Instead of tearing down the best auto insurance system in the country, let’s focus on some more practical solutions, starting with transparency. We need to know how rates are set in the first place since we are mandated by law to buy auto insurance.
The Michigan Catastrophic Claims Association was created by state law in 1978 to reimburse insurers for the costs of auto-related injuries exceeding $500,000. The MCCA is funded by an annual assessment charged to every vehicle, which increased this year to $175. Even though consumers foot the bill, we have no voice in how the MCCA is run (its voting board is made up entirely of insurance executives), we cannot ask for an independent audit, and the books are shielded from the Freedom of Information Act and the Open Meetings Act.
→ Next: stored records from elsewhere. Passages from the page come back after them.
First-principles data

formula; symmetry; case; theory; remark; result
4H-SiC; P63mc; C-site S, 4H polytype, hexagonal (h) C site, charge +2, no free-carrier scattering, 1e20 defects/cm³, averaged over directions; r2SCAN + T-matrix and Boltzmann transport; "this method missed its lab check on dopants that give free carriers; the defect's scattering is probably a little low"; lattice thermal conductivity at 300 K (with only the defect's force-constant change) 331 W/(m K)
gaseous Zn(SiH3)Cl; -; -; PBE0-D3(BJ); -; "dipole moment 2.15 D; HOMO energy -8.33 eV; theoretical HOMO-LUMO gap 7.22 eV; zero-point energy 67.2 kJ/mol; standard entropy at 298 K 309 J/(mol K); harmonic wavenumber of the strongest infrared band 853 cm-1"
DFT results

[r²SCAN+D3(BJ)-ATM] Zr3TaC4 in Pm-3m, No. 221: electronic DOS in a window of about ±0.4 eV centered on the Fermi energy = 0.193 states/eV per atom, shear modulus (VRH average) = 196.8 GPa, polycrystalline Young's modulus (Hill) = 471.9 GPa, Poisson's ratio ν_H in the Hill approximation = 0.199, polycrystalline P-wave velocity = 7.893 km s⁻¹, shear sound speed (polycrystalline) = 4.837 km s⁻¹
[r²SCAN] NbWMo in P3m1, Ag substituting for Mo, 11.1% Ag: electronic DOS in a window of about ±0.4 eV centered on the Fermi energy = 0.603 states/eV per atom
[PBEsol+D3(BJ)] AuSb2 in Pa-3, As substituting for Sb, 1 in 16: electronic DOS in a window of about ±0.4 eV centered on the Fermi energy = 0.402 states/eV per atom
[PBE] LiCuZr4S8 in I-4m2, No. 119: electronic DOS in a window of about ±0.4 eV centered on the Fermi energy = 0.384 states/eV per atom
[PBEsol] NiCuAl in P3m1, No. 156, neutral nickel-on-copper antisite, 27-site supercell: electronic DOS in a window of about ±0.4 eV centered on the Fermi energy = 0.601 states/eV per atom
[PBE] Zr4CN3 in R-3m: electronic DOS in a window of about ±0.4 eV centered on the Fermi energy = 0.291 states/eV per atom
[LDA] NiAs-type SnCu in P63/mmc, neutral Sn vacancy, 32-atom cell: electronic DOS in a window of about ±0.4 eV centered on the Fermi energy = 0.329 states/eV per atom
[PBE] Cr3Fe3Ir2 in P-6m2, No. 187: electronic DOS in a window of about ±0.4 eV centered on the Fermi energy = 1.015 states/eV per atom
[r²SCAN] Co4HfZrSi4 in P4/mmm: electronic DOS in a window of about ±0.4 eV centered on the Fermi energy = 0.490 states/eV per atom
[LAK] In3P2As in P-3m1, No. 164: electronic DOS in a window of about ±0.4 eV centered on the Fermi energy = 0.393 states/eV per atom
[vdW-DF-cx] Sn2Mo2S7Se in Pm, No. 6, neutral selenium-on-molybdenum antisite (next to 6 S), 24-site supercell: electronic DOS in a window of about ±0.4 eV centered on the Fermi energy = 0.323 states/eV per atom
[PBE] ZrMoN2 in P-6m2: electronic DOS in a window of about ±0.4 eV centered on the Fermi energy = 0.427 states/eV per atom
[PBE] C15 NbCr2 in Fd-3m, No. 227, tantalum-for-niobium substitution, 12.5% Ta-doped (remark: doubtful): electronic DOS in a window of about ±0.4 eV centered on the Fermi energy = 0.999 states/eV per atom
[PBE] OsAgS3 in R3c, No. 161, iridium-for-osmium substitution, on 1 of 6 sublattice sites: electronic DOS in a window of about ±0.4 eV centered on the Fermi energy = 0.683 states/eV per atom
[r²SCAN] BaCuO2 in Cmcm, N substituting for O (6-fold site), 12.5% N: electronic DOS in a window of about ±0.4 eV centered on the Fermi energy = 0.294 states/eV per atom
[r²SCAN] B13C2 in R-3m, No. 166: electronic DOS in a window of about ±0.4 eV centered on the Fermi energy = 0.196 states/eV per atom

Calculated properties

Mo3Al intermetallic (#71), (010) face, 8.8 Å thin film / DFT-PBE / work function 4.71 eV
Mn3Zn2Al intermetallic (#123) / MACE-MPA-0 (machine-learned potential) (remark: without LO-TO splitting) / highest zone-center phonon frequency 299 cm-1
AuAg3, (0001) film, about 9 Å thick, with Pd for the outermost Ag / DFT-PBEsol (remark: doubtful) / density of states within about 0.2 eV of the Fermi level 0.437 states/eV per atom
K2Au3 intermetallic (#71), (100) face, 9.7 Å thin film / DFT-PBEsol / surface energy 0.44 J/m2
Al5Cu2Rh5NbTi (#99) / SevenNet-0 (machine-learned potential) / bulk modulus 157 GPa
ordered HgS0.5Se0.5(11-20) surface (#156), 8.5 Å thin film / DFT-PBEsol / theoretical smallest direct gap 0.887 eV
ThSb (Fm-3m), (001) surface, 18.9 Å film / DFT (LDA) / density of states within about 0.2 eV of the Fermi level 0.823 states/eV per atom
platinum palladium silicide PtPdSi2 (#26), neutral palladium antisite on the silicon site (next to 4 Pd, 2 Pt and 2 Si), relative to the pure elements, supercell of 32 atoms / PET-OMAD-S (machine-learned potential) / formation energy 0.62 eV
cadmium manganese sulfide Cd2MnS3 (#44) / DFT-PBEsol / hole mass (harmonic mean over directions) 0.217 m_e / shear modulus (Hill average) 16.86 GPa / Young's modulus (Hill average) 46.49 GPa / largest spin moment on one atom 4.110 μB
cubic SrCl2(111) surface, 4.0 Å thin film / HSE06@PBE / ionization energy 8.22 eV
Sn2GeSi (Cm) / DFT (LDA) (remark: doubtful) / mean Fermi velocity 8.460 10⁵ m/s
HfZr (P-6m2), (11-20) surface, 4.8 Å film / DFT-PBE / density of states within about 0.2 eV of the Fermi level 1.267 states/eV per atom
Cs4NaLiGa2Cl12 (R3m) / PBE+D3(BJ) / mean electron effective mass 0.79 m_e
rocksalt ZrN (#225), neutral oxygen in an interstitial position, supercell of 32 atoms, under nitrogen-rich conditions / SevenNet-l3i5 (machine-learned potential) / formation energy -0.40 eV
ordered Sn0.25Ge0.75 (#156), gallium atom occupying a germanium lattice site (site 3 of 9), site fraction 1/27 / DFT-PBEsol / lattice constant a 4.144 Å / lattice constant c 20.68 Å / mean distance from the doped site to its 4 nearest neighbours 2.483 Å / change in volume per atom -0.165 %
B1 LaTe(001) surface, 19.5 Å thin film / DFT-PBE / surface energy 0.36 J/m2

Computed values

Q: What does SevenNet-l3i5 (machine-learned potential) give for IrCo₃Ru (R3m)?
A: The shear modulus (Hill average) is 92.53 GPa, the Young's modulus (Hill average) is 245.7 GPa, the elastic constant C11 is 454.2 GPa, the elastic constant C12 is 236.2 GPa, the elastic constant C13 is 95.08 GPa and the elastic constant C33 is 407.9 GPa.

Q: What does HSE06+D3(BJ) give for TaSn₃S₂Se₆ (P3m1) (at 4.5 GPa)?
A: The calculated band gap is 0.00 eV.

Q: What does HSE06+D3(BJ) give for HfTaNb₂S₈ (C2/m)?
A: The calculated band gap is 0.00 eV.

Task: estimate the GW (G0W0@r²SCAN) result for HgSiCl₆ (R-3).
Answer: calculated band gap 3.29 eV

First-principles data

| crystal | symmetry | functional | result | lab value |
|---|---|---|---|---|
| AgPdZr2F11 | C2/m, no. 12 | r2SCAN meta-GGA | calculated density 4.32 g/cm^3; energy above the lowest-energy combination of other phases 22 meV atom⁻¹; crystal binding energy relative to isolated atoms 4.99 eV per atom | - |
| Al4GeS4 | F-43m, no. 216 | r2SCAN meta-GGA | calculated density 2.05 g/cm^3; energy above the lowest-energy combination of other phases 79 meV atom⁻¹; crystal binding energy relative to isolated atoms 4.23 eV per atom | - |
| iron diselenide | Pa-3, no. 205 | r2SCAN meta-GGA | calculated density 7.39 g/cm^3; energy above the lowest-energy combination of other phases 52 meV atom⁻¹; crystal binding energy relative to isolated atoms 3.51 eV per atom | density = 7.34 g/cm³ (dzharkenite, pyrite type, from X-ray cell) |
| LaNiGa | P21/c, no. 14 | r2SCAN meta-GGA | calculated density 7.13 g/cm^3; energy above the lowest-energy combination of other phases -46 meV atom⁻¹; crystal binding energy relative to isolated atoms 4.42 eV per atom; electronic density of states at the Fermi level N(E_F) 0.46 per eV per atom | - |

CuAl2Si2O7F2 (Pnma) by r2SCAN meta-GGA → bulk over shear modulus 1.62, longitudinal sound speed 8.35 km/s, transverse sound speed 4.86 km/s, mean sound speed 5.39 km/s, Debye temperature 731 K, minimum lattice thermal conductivity 2.1 W/(m K)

Until a law is passed that requires the MCCA to be made open for public examination, insurers will continue to claim that our no-fault system is broken and drivers will continue to get stuck with higher bills.
Lawmakers should also give the Michigan Insurance Commissioner stronger powers to regulate insurance companies. Drivers are required by law to carry auto insurance, yet the Insurance Commissioner does not have to give prior approval before insurance companies issue rate increases. Nor does he have the power to determine whether consumers have been overcharged and issue refunds.
Finally, the unfair practice of using credit scores to set auto insurance rates must be banned. One’s financial situation has no bearing on whether that person is a safe driver. This predatory rating practice impacts impoverished urban areas like Detroit far more than other areas of the state and it must be stopped.
Any one of these solutions – increased transparency, giving more oversight to the Insurance Commissioner or banning credit scoring – is far more likely to bring rate relief to Michigan drivers than cutting injury benefits.
Butch Hollowell serves as General Counsel of the Detroit NAACP and is the former Insurance Consumer Advocate for the state of Michigan.